While one officer takes the lead, identifies the people present and establishes the situation, his partner should attentively concern himself with personal security aspects. Lively gesticulation should be avoided, as one often finds that the person against whom police action is being taken may behave in the same way or similarly, which frequently increases his aggression. The conversation should be sensitive but direct and to the point. Whatever the situation a police officer attends, he has a duty to perform. Accordingly he takes the lead during the dialogue and specifies what is to happen next.

The ideal profile of today’s police officer is that of a polite, pleasant superhuman who is trained in psychology, professional aspects and effective speaking, is always there when needed, responds sensitively and above all deescalates matters even in the most difficult situation. Naturally such a police officer is against any form of violence, and therefore not a “thug“.

Presumably because of the social environment I have already described, there has been a definite decline in respect and minimum levels of politeness towards uniformed police officers in my precinct (and this is not just confined to my profession). Indifference, abuse, insults and provocative behaviour are part of the daily routine for us. There is now a definite attitude that only the law of the jungle usually counts (“an eye for an eye, a tooth for a tooth”, or ”do as you are done by”).

Nowadays my “customers“ are almost always people who are in my view not or no longer capable of communication with others. My impression is that such people have clearly never learned or are not willing to deal with problems on a verbal level. As soon as they are at a loss for factual arguments – if there are any in the first place – the “right of the stronger“ applies and the fists begin to fly. This constantly leads to aggressive behaviour and physical violence in all its forms. One good example is so-called ”domestic violence“, which is usually caused by the male partner whose injured pride will not allow him to accept the humiliation of separation, and who uses violence to prove his ”affection” – or whatever these people take this to mean – to induce the female to return or stay with him.

We are frequently called out to such incidents, where we are called upon to play ”referee“ and protect the victims (usually women and children) against further attacks by the boyfriend, husband or partner. Since such men often react emotionally and in anger, they tend to be aggressive and provocative when we make an appearance, or precisely because we are there. In such situations there is a high probability of a physical attack on a police officer.

On our subsequent ”arrival at the scene“ we almost always find the same scenario and situation. The ”weaker“ party, usually the woman, has been beaten up by the “stronger“ party (or simply the more brutal, less considerate party) – normally her husband, partner or boyfriend. The victim is crying, trembling all over and frightened, and is often bleeding.
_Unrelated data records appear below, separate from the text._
Calculated properties

DFT (PBE) run on InScO3 (space group P6_3/mmc, #194) finished: effective mass of electrons = 0.31 m_e
r2SCAN meta-GGA run on Ga2Al2BP5 (space group R3m), -4.5% uniaxial strain along [11-20], other dimensions held (remark: doubtful) finished: effective mass of electrons = 0.40 m_e
DFT (PBE) run on titanium(IV) oxide-II (space group Pbcn, #60) (remark: doubtful) finished: effective mass of electrons = 2.03 m_e; vs experiment: TiO2 (anatase, I41/amd): electron mass 1 m_e (approximate)
rVV10 run on SnGe3Se3Te (space group Pm) finished: effective mass of electrons = 0.27 m_e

Calculated properties

r2SCAN gives V2ReO6 (space group P-31m) a total magnetic moment per atom of 0.56 μB/atom.
PBE gives Sc2O3 (space group #60) a total magnetic moment per atom of 0.00 μB/atom.
PBE predicts that Ba3CdS4 (space group I-43m) has a total magnetic moment per atom of 0.00 μB/atom.
r2SCAN predicts that FeRh4 (space group #87) has a total magnetic moment per atom of 0.00 μB/atom.
r2SCAN+U gives Na2Fe2O5 (space group #55) a total magnetic moment per atom of 0.00 μB/atom.
r2SCAN gives Sr2Ag2I (space group #187) a total magnetic moment per atom of 0.00 μB/atom.
r2SCAN gives Li2C3Se (space group #155) a total magnetic moment per atom of 0.00 μB/atom.
HSE06 predicts that K2AgSb (space group #63) has a total magnetic moment per atom of 0.00 μB/atom.
PBE predicts that CsGaSe2 (space group #122) has a total magnetic moment per atom of 0.00 μB/atom.
r2SCAN predicts that HfC (space group P63/mmc) has a total magnetic moment per atom of 0.00 μB/atom.
r2SCAN predicts that W2CoOsB2 (space group #26) has a total magnetic moment per atom of 0.00 μB/atom.
PBEsol predicts that MgTiTe2 (space group #164) has a total magnetic moment per atom of 0.00 μB/atom.
r2SCAN+U+rVV10 predicts that AgMnO2 (space group #12) has a total magnetic moment per atom of 0.00 μB/atom.
r2SCAN predicts that Cs4CoO2Te (space group #65) has a total magnetic moment per atom of 0.00 μB/atom.
r2SCAN predicts that CaY4ON4 (space group I4/mmm) has a total magnetic moment per atom of 0.00 μB/atom.
r2SCAN+D4 predicts that PtSe2 (space group P21/c) has a total magnetic moment per atom of 0.00 μB/atom.
r2SCANh gives Li4MgSeO6 (space group #5) a total magnetic moment per atom of 0.00 μB/atom.
r2SCAN gives Li2NiTiO4 (space group Imma) a total magnetic moment per atom of 0.00 μB/atom.
r2SCAN predicts that Ba3Zr2TeO9 (space group #164) has a total magnetic moment per atom of 0.00 μB/atom.
r2SCAN predicts that AgFe2O4 (space group P2/m) has a total magnetic moment per atom of 1.00 μB/atom.
r2SCANh predicts that Li3CuS4 (space group #121) has a total magnetic moment per atom of 0.00 μB/atom.
r2SCAN+rVV10 predicts that alfredopetrovite (Al2(SeO3)3·6H2O) has a total magnetic moment per atom of 0.00 μB/atom.
r2SCAN predicts that Cu3Au-type La3In has a total magnetic moment per atom of 0.24 μB/atom.
r2SCAN+D4 predicts that NO2I (space group #100) has a total magnetic moment per atom of 0.00 μB/atom.
r2SCAN gives fergusonite YNbO4 a total magnetic moment per atom of 0.00 μB/atom.
r2SCAN+rVV10 predicts that Mo3TeSe3 (space group #148) has a total magnetic moment per atom of 0.00 μB/atom.
r2SCAN gives Fe3O4 (space group Imma) a total magnetic moment per atom of 0.57 μB/atom. As measured, Fe3O4 (inverse spinel, Fd-3m) has a saturation moment per atom of 0.583 μB.
r2SCAN+rVV10 predicts that CuFe2O2Cl4 (space group #84) has a total magnetic moment per atom of 0.00 μB/atom.
PBE predicts that Cs2NbSCl5 (space group I4mm) has a total magnetic moment per atom of 0.00 μB/atom.
PBE predicts that CsPbLuF6 (space group #4) has a total magnetic moment per atom of 0.00 μB/atom.
r2SCAN+rVV10 predicts that AlHSe (space group P3m1) has a total magnetic moment per atom of 0.00 μB/atom.
r2SCAN gives SmCd2Ga2 (space group #51) (remark: 4f moments left out) a total magnetic moment per atom of 0.00 μB/atom.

The children, who have often witnessed the entire dispute at very close hand, are extremely frightened, subdued and traumatised. I have seen many of these children grow up in this environment, and have followed their usually negative development. Often they turn out to be mirror images of the parental home.

If the perpetrator is present, it is usually he who us the subject of our attention. If he appears to be cooperative and calms down after an understanding but goal-oriented conversation, and – and this is the fundamental precondition – the victim (usually his partner) agrees, he is given the opportunity to remain on the premises or scene. If there is the least doubt about his contrition, he is at the very least instructed to leave. He is always warned that legal consequences may result and urgently advised to remain calm. Should further police action become necessary for the same or a similar reason, he will certainly be taken into custody. He will also be taken into custody if he expresses his lack of contrition with statements such as ”I can do what I like in my own home!” or ”Just wait until you’ve gone, then there’ll really be trouble…!”. Behaviour and statements like this reduce our freedom of action and discretion to zero and determine our further action in then interests of preventing danger and any further criminal acts that are likely to occur.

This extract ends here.